About one fifth of the sexual harassment complaints received by the Hong Kong’s Equal Opportunities Commission last year resulted in successful conciliation between the parties, government data has shown. However, it is difficult to fully interpret the figures because in many cases details of the agreement or settlement are not known.
In a written response to a question from pro-establishment lawmaker Elizabeth Quat at the Legislative Council’s Finance Committee meeting on Thursday, the Constitutional and Mainland Affairs Bureau gave statistics on sexual harassment complaints the Equal Opportunities Commission (EOC) received in the past two years, and the numbers for their outcomes.
Of 144 sexual harassment complaints the EOC received in 2020, 30 ended with successful conciliation by the EOC, while four cases were unsuccessful.
In 79 of the cases investigations were discontinued and 31 of are ongoing.
The EOC typically fields complaints on discrimination of all kinds, including gender, ethnicity or disability, and enforces them based on the city’s discrimination laws. Once it receives a complaint, the EOC will conduct an investigation.
The body’s complaints system is geared towards settling disputes between parties through conciliation, according to the EOC’s complaints handling procedures: “Conciliation looks for common ground to help resolve the matter to the satisfaction of both parties so that both can move beyond the dispute.”
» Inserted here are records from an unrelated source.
Estimates for ideal, clean interfaces

ML-estimated r²SCAN+rVV10 gives AgInS₂(110) on a ScAuSn(110) substrate a W_sep of 1.67 J/m2.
Surrogate-model predictions

estimated r2SCAN+rVV10 run on Y(0001) on a Mo₂N(101) substrate (remark: this method has passed no lab check, and failed one on pairs that react) finished: separation work = 3.96 J/m2
estimated r2SCAN+rVV10 run on rhombohedral SnSb₂Te₄(0001)/orthorhombic La₃TaO₇(110) finished: ideal work of separation (W_sep) = 0.41 J/m2
estimated r2SCAN+rVV10 run on Li(110) on a Nb₂O₅(111) substrate (remark: this method failed a lab check: a work of adhesion's change between two substrates) finished: separation work = 2.18 J/m2
estimated r2SCAN+rVV10 run on Fm-3m PbTe(110) on Im-3 IrSb3(110) finished: ideal work of separation (W_sep) = 0.98 J/m2
estimated r2SCAN+rVV10 run on tetragonal TaO₂(110)/cubic PbS(111) (remark: this method failed a lab check: work of separation) finished: ideal work of separation (W_sep) = 0.6 J/m2
estimated r2SCAN+rVV10 run on orthorhombic CrSBr(001)/triclinic Te₃SeO₈(001) finished: ideal work of separation (W_sep) = 0.19 J/m2
estimated r2SCAN+rVV10 run on trigonal CaCd₂P₂(0001)/trigonal Mg₄Ta₂O₉(0001) finished: ideal work of separation (W_sep) = 0.8 J/m2
estimated r2SCAN+rVV10 run on orthorhombic ScGe(010)/hexagonal MgTe(101̄0) (remark: this method failed a lab check: work of separation) finished: ideal work of separation (W_sep) = 0.84 J/m2
estimated r2SCAN+rVV10 run on tetragonal Mo₂B(001)/orthorhombic In₄Se₃(010) (remark: this method failed a lab check: work of separation) finished: ideal work of separation (W_sep) = 1.73 J/m2
estimated r2SCAN+rVV10 run on Pt₃Sn(111) on a LiCl(110) substrate (remark: this method failed a lab check: a work of adhesion's change between two substrates) finished: separation work = 0.47 J/m2
estimated r2SCAN+rVV10 run on cubic YZn(110)/hexagonal SrP(101̄0) (remark: this method failed a lab check: work of separation) finished: ideal work of separation (W_sep) = 1.53 J/m2
estimated r2SCAN+rVV10 run on P63/mmc Hf(10-11) on I4/mmm In(001) finished: ideal work of separation (W_sep) = 2.72 J/m2
estimated r2SCAN+rVV10 run on B2 YAg(100)/layered LiNbO₂(0001) (remark: this method failed a lab check: work of separation) finished: ideal work of separation (W_sep) = 0.88 J/m2
estimated r2SCAN+rVV10 run on hexagonal Cd(0001)/ε-GaSe(0001) (remark: this method failed a lab check: work of separation) finished: ideal work of separation (W_sep) = 0.36 J/m2
estimated r2SCAN+rVV10 run on Pmn21 Ag3PS4(100) on R-3m BaTiF6(11-20) finished: ideal work of separation (W_sep) = 0.21 J/m2
estimated r2SCAN+rVV10 run on antiperovskite Ti₃InN(100)/cubic YB₆(111) finished: ideal work of separation (W_sep) = 2.63 J/m2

Once parties reach a settlement through successful conciliation, they could sign a legally binding agreement, which may come in the form of an apology, changes of policies and practices, re-instatement or a monetary settlement.
But if the agency deems the complaint lacks substance or no unlawful act was involved, the investigation will be discontinued.
If an attempt of conciliation is not successful, however, complainants can apply to the EOC for legal assistance and pursue alternative civil legal proceedings.
Correction 12.4. 21: A previous version of this article stated that the EOC fields complaints on discrimination based on sexual orientation. It does not.